Nancy Zondo (also not her real name) can relate.

When the 47-year-old Ruwadzano woman was nominated to be head of the women’s guild of her church, that was the beginning of her own journey of isolation.

She lost the woman she considered to be her best friend on that very day. Their relationship became frosty.

Things would never be the same again.

It was as if her friend felt slighted that she had risen above her.

Power dead-even rule

According to Pat Heim and Susan Murphy, authors of the book “In the Company of Women: Turning Workplace Conflict into Powerful Alliances”, such behaviour from fellow women is quite common.

Women are often cruel to each other when they see another woman accomplish a difficult task such as getting a promotion.

This is because the promoted woman has inadvertently broken the “power dead-even rule”.

This is a phenomenon that manifests mostly among women that demand balance in relationships, power and self-esteem.

If a woman is promoted over other women in her circle, she violates this rule and is punished with indirect forms of aggression such as gossip, sniping, snubbing and withholding of friendship and companionship.

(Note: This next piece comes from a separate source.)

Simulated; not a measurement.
{"formula": "Tl2UPuO6", "space_group": "Fm-3m", "property": "refractive index and optical absorption", "method": {"name": "r²SCAN by independent particles, moved to HSE06's gap, without excitons, local fields, phonons or spin–orbit coupling", "program": "dft", "known_error": "We have no test on magnets, and in our tests on 54 other crystals with direct gaps over 1.2 eV, it missed the refractive index measured below the gap by 3% on average."}, "notes": ["Spin–orbit coupling, which is left out, splits a partly filled f shell, and may change the gap and this spectrum markedly.", "The onsets share the error of HSE06's gap. We have no test on such magnets, and in our tests on four magnetic dioxides of actinides HSE06 missed the measured gap by 0.3 eV on average.", "The remaining notes are on the crystal's structure and ground state.", "A partly filled 5f shell has several states in r²SCAN, and a calculation can end in one that is up to 0.1 eV per atom above the lowest, with another gap and another ranking of the magnetic orders.", "r²SCAN puts the filled 5f levels of plutonium too high and the empty ones too low, so the real gap may be much wider than r²SCAN's, as it was by 1.5 to 2 eV in our tests of three dioxides.", "The ground state's two gaps alone don't show whether spin–orbit coupling has inverted the bands.", "With spin–orbit coupling a gap in r²SCAN is usually too narrow, unless the bands are inverted, so it needn't be nearer the real one than the gap without.", "r²SCAN can choose the wrong magnetic order, or give one to a crystal that really has none."], "caution": "Some of these results are doubtful; see the notes after them.", "values": {"refractive_index_at_long_wavelengths": 2.35, "electronic_permittivity": 5.53, "refractive_index_at_589_nm": 2.46, "abbe_number": 14, "onset_of_direct_absorption_at_1_per_μm_eV": 2.86, "onset_above_band_gap_eV": 0.26, "onset_of_direct_absorption_at_10_per_μm_eV": 3.65, "direct_absorption_at_589_nm_per_μm": 0, "efficiency_of_an_ideal_solar_cell_0.5_μm_thick_by_direct_absorption_percent": 5.7}, "structure": {"cell": {"a": 8.663}, "sites": [["Tl", "8c", 0.25, 0.25, 0.25], ["U", "4a", 0, 0, 0], ["Pu", "4b", 0.5, 0.5, 0.5], ["O", "24e", 0.2417, 0, 0]], "relaxed_in": "r²SCAN", "starting_structure": "a calculated one from the Alexandria database"}, "ground_state": {"method": "r²SCAN", "program": "dft", "energy_above_hull_meV_per_atom": 64, "magnetic_order": "ferromagnetic"}, "notes_on_the_results": {"notes": ["Every transition is moved up by 1.76 eV, which makes the least direct gap 2.76 eV, as in HSE06. The band gap in HSE06 is 2.60 eV, and without a phonon or the flip of a spin nothing is absorbed between the two.", "The transition across r²SCAN's least direct gap, at X, is forbidden or nearly so: its Kane energy 2|p|²/m is under 0.01 eV. The first transition at that point whose mean Kane energy is 1 eV or more lies 2.17 eV higher.", "Some polarisation reaches 1 per μm at 2.83 eV, and at 2.96 eV all of them do, a spread of 0.13 eV.", "Up to 10 eV, the mean ε₂, smoothed by 0.1 eV, has peaks of 2.9 at 4.0 eV, 5.1 at 5.1 eV, 9.1 at 7.5 eV and 8.7 at 8.2 eV.", "Sunlight (AM1.5G) offers 5.1 mA/cm² above the band gap of 2.60 eV, of which a film 500 nm thick on a mirror, with no reflection at its front, absorbs 2.7 by direct transitions. With only the radiative loss of a perfect absorber with that gap, a film's efficiency would be 5.7%. That is as uncertain as the absorption near the edge.", "The shift exceeds the gap that it corrects, so the strength of the absorption near the edge is uncertain. Where that absorption is strong, the index is uncertain too, even at long wavelengths. In a magnet one shift for all transitions is crude, and those within an ion's own shell, which colour many such crystals, are missing. Its magnetic order, with its orbitals, has less symmetry than the given structure, and so adds to any difference between polarisations. Domains, or warmth, would average that part out. With Tl, uranium and Pu, spin–orbit coupling could lower the edge by anything from almost nothing to about 1.2 eV, and no value from this spectrum is corrected for that. If p, d or f levels of Tl, uranium and Pu form a band edge, spin–orbit coupling mixes them, which can brighten a weak or forbidden transition, though not one that parity forbids, and can shrink the spread between polarisations. r²SCAN misplaces the f levels of uranium and Pu, so the transitions from or to them are unreliable.", "The order of its spins splits polarisations that the given structure makes alike, so the spread of the onsets is unsure, and the birefringence may owe something to that order.", "The remaining notes are on the crystal's structure and ground state.", "The ground state's moments on plutonium are the spins alone, without the orbital moments that spin–orbit coupling brings. The real moments on plutonium, and their order, may be quite different, or they may vanish.", "A distortion to a lower symmetry strains the crystal by up to 0.7% and shifts atoms by up to 0.03 Å, which is averaged out in the structure that is given."]}, "run_times": {"this_property": ["HSE06 single point with band energies, 2 runs (10 atoms, 48 k-points, bands at 4 k-points, spin-polarised): 2.8 to 3.9 min each on 16 vCPUs (Intel Xeon).", "PBEsol+U single point, 2 runs (10 atoms, 16 k-points, spin-polarised): 11 to 20 s each on 4 vCPUs (Intel Xeon).", "PBEsol+U search for the lowest filling of the orbitals (10 atoms, 16 k-points, spin-polarised, light settings): 1.8 min on 4 vCPUs (Intel Xeon).", "r²SCAN single point with independent-particle optics, 2 runs (10 atoms, 6×6×6 k-mesh, spin-polarised): 60 s (1 k-point for the optics, 38 empty bands) and 6.8 min (58 empty bands, k·p interpolation between the k-points) on 16 vCPUs (Intel Xeon).", "Together these used 4.0 vCPU-hours."]}}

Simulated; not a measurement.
{"formula": "RbK2ScV2O8", "space_group": "P-3m1", "property": "electric field gradients and quadrupole couplings", "method": {"name": "r²SCAN", "program": "dft", "known_error": "In our tests on 74 crystals, 83 quadrupole couplings of various elements lay typically 10% from the measured ones, and within 25% four times in five, though small ones can be far off."}, "notes": ["The gradients are for atoms at rest. Vzz is the tensor's principal value of largest size. A coupling is the size of eQVzz/h, for the isotope's tabulated quadrupole moment Q (Stone, IAEA, INDC(NDS)-0833, 2021). A site's number counts its element's sites in the structure's order.", "The remaining notes are on the crystal's structure and ground state.", "In a chromate or an alkali metal's vanadate, the gap in r²SCAN can be too wide, as four were by 15 to 23% in our tests."], "caution": "Some of these results are doubtful; see the notes after them.", "values": {"sites": {"Rb": {"Vzz_1e21_V_per_m2": -3.99, "asymmetry": 0.0, "isotope": "87Rb", "quadrupole_coupling_size_MHz": 12.9, "highest_NQR_line_MHz": 6.43}, "K": {"Vzz_1e21_V_per_m2": 0.095, "asymmetry": 0.0, "isotope": "39K", "quadrupole_coupling_size_MHz": 0.138, "highest_NQR_line_MHz": 0.069}, "Sc": {"Vzz_1e21_V_per_m2": -0.31, "asymmetry": 0.0, "isotope": "45Sc", "quadrupole_coupling_size_MHz": 1.66, "highest_NQR_line_MHz": 0.356}, "V": {"Vzz_1e21_V_per_m2": -2.5, "asymmetry": 0.0, "Vzz_axis": "along c (towards a neighbouring O)", "isotope": "51V", "quadrupole_coupling_size_MHz": 3.15, "highest_NQR_line_MHz": 0.674}, "O1": {"Vzz_1e21_V_per_m2": 0.46, "asymmetry": 0.0, "isotope": "17O", "quadrupole_coupling_size_MHz": 0.283, "highest_NQR_line_MHz": 0.085}, "O2": {"Vzz_1e21_V_per_m2": 2.32, "asymmetry": 0.92, "isotope": "17O", "quadrupole_coupling_size_MHz": 1.44, "highest_NQR_line_MHz": 0.385}}}, "structure": {"cell": {"a": 5.773, "c": 7.53}, "sites": [["Rb", "1a", 0, 0, 0], ["K", "2d", "1/3", "2/3", 0.3104], ["Sc", "1b", 0, 0, 0.5], ["V", "2d", "1/3", "2/3", 0.7441], ["O", "2d", "1/3", "2/3", 0.963], ["O", "6i", 0.1708, 0.8292, 0.6639]], "relaxed_in": "r²SCAN", "starting_structure": "a calculated one from the Materials Project"}, "ground_state": {"method": "r²SCAN", "program": "dft", "energy_above_hull_meV_per_atom": 0, "magnetic_order": "none"}, "notes_on_the_results": {"notes": ["By Löwdin's projections, V's d orbitals hold 3.33 electrons, and dxy + dx²−y² − (dxz + dyz)/2 − dz² is −0.15, with z along the axis of Vzz. These counts move charge from anions to cations, so they compare only between sites with like neighbours, and to about 0.03 electron. A positive imbalance makes Vzz more positive, but uneven p orbitals, which aren't counted, often outweigh it.", "Where the asymmetry is near 1, Vzz's sign and axis say little."]}, "run_times": {"this_property": ["r²SCAN single point with electric field gradients (14 atoms, 240 k-points): 27 s on 4 vCPUs (Intel Xeon).", "r²SCAN single point (14 atoms, 240 k-points): 13 s on 4 vCPUs (AMD EPYC).", "Together these used 2.7 vCPU-minutes."]}}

Heim and Murphy — veterans of Fortune 500 companies — say they decided to write the book when they realised that “women consistently failed to support other women and even actively undermined their authority and credibility”.

The import of the power dead-even rule is that for two women to forge a positive relationship, their self-esteem and power must be kept “dead even”.

When one woman gets more power — through a promotion, for example — it sets off tensions.

Women sometimes try to redress those status differences, the authors say, through hostility and sniping.

Not everyone, however, agrees with Heim and Murphy.

Some women do support each other, while others argue that relations between fellow women are no different than those among men.

Psychologist Dorothy Cantor, the author of “Women in Power: The Secrets of Leadership”, is one such.

She says, “Women don’t all get along with each other any more than men all get along with each other. There are so many other factors besides our gender that influence how we deal with each other.”

Women own worst enemies

Others find truth in what Murphy and Heim claim.

Susan Estrich, A law professor at the University of Southern California and author of “Sex and Power”, says,

“There’s not a successful woman today who doesn’t know that sometimes women are your best friends and sometimes they are your worst enemies.”

What to do?

“It just might be time to stop focusing on getting even and spend more time working together to get ahead,” says one woman who has been on the receiving end of malice from colleagues following her own promotion.

To avoid perpetuating this phenomenon either as perpetrators or as naïve victims, women need to firstly be aware that this rule exists.

Simply being aware of this rule is the first step in learning to manage this situation more effectively.

Additionally, there is need for strategies to balance the power.

If you see that you have a higher level of power and self-esteem than your peers, step up and do the work to reset the power level in the relationship.

Don’t flaunt power

Try not to flaunt your power in the eyes of other women.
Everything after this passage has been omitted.